> PROBLEM STATEMENT:
After locating the line that contains "formula, symmetry, functional, result, observed" in the records below, write out exactly that line and each line after it through the one that contains "r²SCAN+rVV10, average Bader", and nothing else.
• • • •
Simulation summary

formula, symmetry, functional, result, observed
NiCrO₃, "P1̄, triclinic", r²SCAN+U, NN Cr–O separation 1.80 Å; NN Ni–O separation 2.00 Å, -
La₈SbAs₃Te₄, "R3̄m, rhombohedral", r²SCAN+rVV10, abs(C_Q) for As 7.05 MHz; highest ν_NQR(As) 3.54 MHz, -
Pd₂ZnIn₄, "R3̄m, rhombohedral", r2SCAN, Drude plasma frequency 7.18 eV; root mean square (RMS) electron velocity on the Fermi surface 10.4 ×10⁵ m/s; ρ_0 × λ 10.3 ×10⁻¹⁶ Ω m²; minimum plasma energy ħω_p 6.56 eV; maximum plasma frequency 7.47 eV; product of bulk resistivity and mean free path (ρ_0λ) along the optimal axis 9.65 ×10⁻¹⁶ Ω m², -
BiSnS2Cl, C2/m, r²SCAN+rVV10 shifted to the HSE06 gap, calculated absorption edge offset above E_g 0.26 eV; threshold energy for direct absorption of 10 per micrometer 1.87 eV; direct absorption coefficient at 589 nm 22 per μm; ideal solar cell efficiency for a 0.5 μm thick absorber with direct absorption only 24.8 %, -
Bi₂Cu₂HfO₄S₂, "I4/mmm, tetragonal", r²SCAN shifted to the HSE06 gap + spin-orbit coupling, refractive index for 589 nm light polarised normal to the c axis 4.07; refractive index n_c at 589 nm 3.71, -
LiGeSbO5, C2/c, r2SCAN, energy separation between the two highest valence bands 0.26 eV, -
LiBC, P63/mmc, r2SCAN, 2p orbital population per B atom (occupied states) 2.4; 2p orbital population per C atom (occupied states) 3.6; centroid of the occupied C 2p PDOS (E_VBM = 0) -3.96 eV, -
Ca3Pd6Al2, Im-3m, r2SCAN, heat of formation -0.81 eV/atom, -
RbAgTiTe₃, "P2₁/m, monoclinic", r²SCAN+rVV10, average Bader charge of Rb 0.78 e; average Bader charge of Ag 0.05 e; average Bader charge of Ti 1.54 e; average Bader charge of Te -0.79 e, -
GaAl₂N₃, "Cm, monoclinic", r²SCAN shifted to the HSE06 gap, refractive index along the b axis at 589 nm 2.09; refractive index n for 589 nm light polarised at 44° to the c axis 2.09; refractive index for 589 nm light polarised at an angle of 29° to the a-axis 2.13, "GaAl2N3 (alloy, P63mc): refractive index = 2.174 (film, in the basal plane, prism coupling at 632.8 nm)"
BaPdAuBi2, P21/m, r²SCAN+rVV10, abs(C_Q) for Pd 53.0 MHz; highest ν_NQR(Pd) 14.7 MHz, -
La₂MnFeSi₄, "Amm2, orthorhombic", r2SCAN, average Bader charge of La 1.45 e; average Bader charge of Mn 0.35 e; average Bader charge of Fe -0.09 e; average Bader charge of Si -0.79 e, -
Ca₃Au₂Ge₄, "C2/m, monoclinic", r2SCAN, bare conduction-electron plasma energy E_p 3.39 eV; lowest unscreened intraband plasma energy over electric-field directions 2.29 eV; energy of the lowest-lying plasmon 13.09 eV; total solar absorptance of an opaque surface 52 %; daylight transmittance of a 10 nm film 31 %; hyperbolic spectral bandwidth Δ(ħω) 0.00 eV, -
Ce₂HfZrN₄, "P2/m, monoclinic", HSE06, calculated bandgap energy 0.00 eV, -
BaCo₈P₄, "I4/m, tetragonal", r2SCAN, average Bader volume per Ba atom 23.4 Å3; average Bader volume per Co atom 10.8 Å3; average Bader volume per P atom 15.5 Å3, -
Nd₂AuP₂O, "C2/m, monoclinic", r2SCAN, interband imaginary permittivity ε″ at 0.5 eV 3.1; interband imaginary permittivity ε″ at 0.75 eV 8.5; interband imaginary permittivity ε″ at 1 eV 5.0; interband imaginary permittivity ε″ at 1.25 eV 3.9; interband imaginary permittivity ε″ at 1.5 eV 6.6; interband imaginary permittivity ε″ at 2 eV 7.3, -
ScCu5Au6, Cmmm, r2SCAN, absorptive part ε_2 of the interband dielectric function averaged from 800 to 2500 nm 37, -
Rb4LaCe3Se8, R-3m, r²SCAN+rVV10 shifted to the HSE06 gap, long-wavelength refractive index 2.06; high-frequency dielectric constant ε_∞ 4.25; real part of the complex refractive index at 589 nm 2.13; optical birefringence (λ → ∞) 0.096; 589 nm birefringence 0.114; Abbe no. 22, -
Cs₂TlMn₂Cl₇, "I4/mmm, tetragonal", r²SCAN+U+rVV10, energy separation to the next valence band of the same spin 0.00 eV, -
Y2PbAt2, R-3m, r²SCAN+rVV10, hull distance 0.0 meV/atom; density 7.25 g/cm^3; spin-orbit-corrected formation energy per atom -1.042 eV/atom; total DOS at the Fermi energy calculated with SOC 0.13 per eV per atom, -
NbCo₄Cu, "F4̄3m, cubic", r2SCAN, spectral position of the reflectivity minimum 470 nm; R at the reflectance dip 54 %, -
KBaBiPoO₆, "P2₁/m, monoclinic", r2SCAN, 6p orbital population per Bi atom (occupied states) 1.2; DOS-weighted average of E − E_F over occupied Bi 6p states -4.73 eV; 6p orbital population per Po atom (occupied states) 1.4; DOS-weighted average of E − E_F over occupied Po 6p states -5.42 eV; 2p orbital population per O atom (occupied states) 5.1; DOS-weighted average of E − E_F over occupied O 2p states -2.73 eV, -
BaAu11Ge, C2/m, r2SCAN, absorption cross section per unit volume of a small sphere in water from 400 to 700 nm 24 μm²/μm³; absorption cross section per unit volume of a small sphere in water from 700 to 1350 nm 3.9 μm²/μm³, -
CaSb3F15, P212121, r2SCAN, 5s orbital population per Sb atom (occupied states) 0.9; centroid of the occupied Sb 5s PDOS (E_VBM = 0) -6.00 eV; 5p orbital population per Sb atom (occupied states) 0.9; centroid of the occupied Sb 5p PDOS (E_VBM = 0) -4.06 eV; 2p orbital population per F atom (occupied states) 5.6; centroid of the occupied F 2p PDOS (E_VBM = 0) -2.73 eV, -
• • • •
> OUTPUT FOR THIS TASK:
formula, symmetry, functional, result, observed
NiCrO₃, "P1̄, triclinic", r²SCAN+U, NN Cr–O separation 1.80 Å; NN Ni–O separation 2.00 Å, -
La₈SbAs₃Te₄, "R3̄m, rhombohedral", r²SCAN+rVV10, abs(C_Q) for As 7.05 MHz; highest ν_NQR(As) 3.54 MHz, -
Pd₂ZnIn₄, "R3̄m, rhombohedral", r2SCAN, Drude plasma frequency 7.18 eV; root mean square (RMS) electron velocity on the Fermi surface 10.4 ×10⁵ m/s; ρ_0 × λ 10.3 ×10⁻¹⁶ Ω m²; minimum plasma energy ħω_p 6.56 eV; maximum plasma frequency 7.47 eV; product of bulk resistivity and mean free path (ρ_0λ) along the optimal axis 9.65 ×10⁻¹⁶ Ω m², -
BiSnS2Cl, C2/m, r²SCAN+rVV10 shifted to the HSE06 gap, calculated absorption edge offset above E_g 0.26 eV; threshold energy for direct absorption of 10 per micrometer 1.87 eV; direct absorption coefficient at 589 nm 22 per μm; ideal solar cell efficiency for a 0.5 μm thick absorber with direct absorption only 24.8 %, -
Bi₂Cu₂HfO₄S₂, "I4/mmm, tetragonal", r²SCAN shifted to the HSE06 gap + spin-orbit coupling, refractive index for 589 nm light polarised normal to the c axis 4.07; refractive index n_c at 589 nm 3.71, -
LiGeSbO5, C2/c, r2SCAN, energy separation between the two highest valence bands 0.26 eV, -
LiBC, P63/mmc, r2SCAN, 2p orbital population per B atom (occupied states) 2.4; 2p orbital population per C atom (occupied states) 3.6; centroid of the occupied C 2p PDOS (E_VBM = 0) -3.96 eV, -
Ca3Pd6Al2, Im-3m, r2SCAN, heat of formation -0.81 eV/atom, -
RbAgTiTe₃, "P2₁/m, monoclinic", r²SCAN+rVV10, average Bader charge of Rb 0.78 e; average Bader charge of Ag 0.05 e; average Bader charge of Ti 1.54 e; average Bader charge of Te -0.79 e, -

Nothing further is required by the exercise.